Malala Yousafzai, along with Indian children’s rights campaigner, Kailash Satyarthis, have won the Nobel Peace Prize. Malala won the hearts of millions when she faced death for advocating education for girls in pakistan. She survived and has taken a global stance. On the afternoon of Tuesday, 9 October 2012, 15-year-old Malala Yousafzai boarded her school bus in the northwest Pakistani district of Swat. Shortly afterwards the bus was stopped by a gunman who boarded and asked for Malala by name. He then pointed a Colt 45 at her and fired three shots. One bullet hit the left side of Malala’s forehead, traveled under her skin the length of her face and then into her shoulder.

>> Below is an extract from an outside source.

Relaxed surfaces of BaLaY4O8 (Pmn21)

Miller indices refer to the conventional cell with roughly a = 3.4 Å, b = 10.2 Å, c = 12.1 Å. A slab's termination, or an adsorbate's site, needn't be the most stable one. Unless it was free, the lattice is the bulk crystal's, which may come from another functional.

She remained unconscious and in critical condition for days, before being sent for specialist treatment in London, where she made a full recovery. The reason for the attack on this teenager surfaced shortly after the incident: The Taliban in the region didn’t like her promoting the education of girls, where they had recently taken control and had banned girls from attending school. From the age of 11, Malala had already been writing a blog under a pseudonym for the BBC, detailing her life under Taliban rule.
She rose to prominence and caught the attention of the Taliban after a New York Times documentary was made about her life and South African activist Desmond Tutu nominated her for the International Children’s Peace Prize. Since her near-death incident there has been an international outpouring of support for Malala, to the point where she may have become the most famous teenager in the world.
Then Prime Minister of the U.K., Gordon Brown, launched a United Nations petition using the slogan “I am Malala” and demanded that all children worldwide be in school by the end of 2015. The petition led to the ratification of Pakistan’s first Right to Education Bill. The universal condemnation and subsequent call to action cut across cultural divides and genders.
Time magazine named her one of The 100 Most Influential People in the World, Pakistan awarded her the country’s first National Youth Peace Prize and in 2013 she received the Sakharov Prize for Freedom of Thought, previously bestowed on the likes of Nelson Mandela, Kofi Annan and Aung San Suu Kyi. Thirty-three additional awards and honors have been given to Malala, focusing the world’s attention on what might have been just another tragic, and silent, crime against women.
On her 16th birthday, she spoke at the United Nations to call for worldwide access to education. The event was dubbed ‘Malala Day’ and was her first public speech since the attack. It also led to the first ever Youth Takeover of the U.N., with an audience of more than 500 young education advocates from around the world.
“The terrorists thought they would change my aims and stop my ambitions,” she said. “But nothing changed in my life except this: weakness, fear and hopelessness died. Strength, power and courage were born. We realize the importance of our voices only when we are silenced.”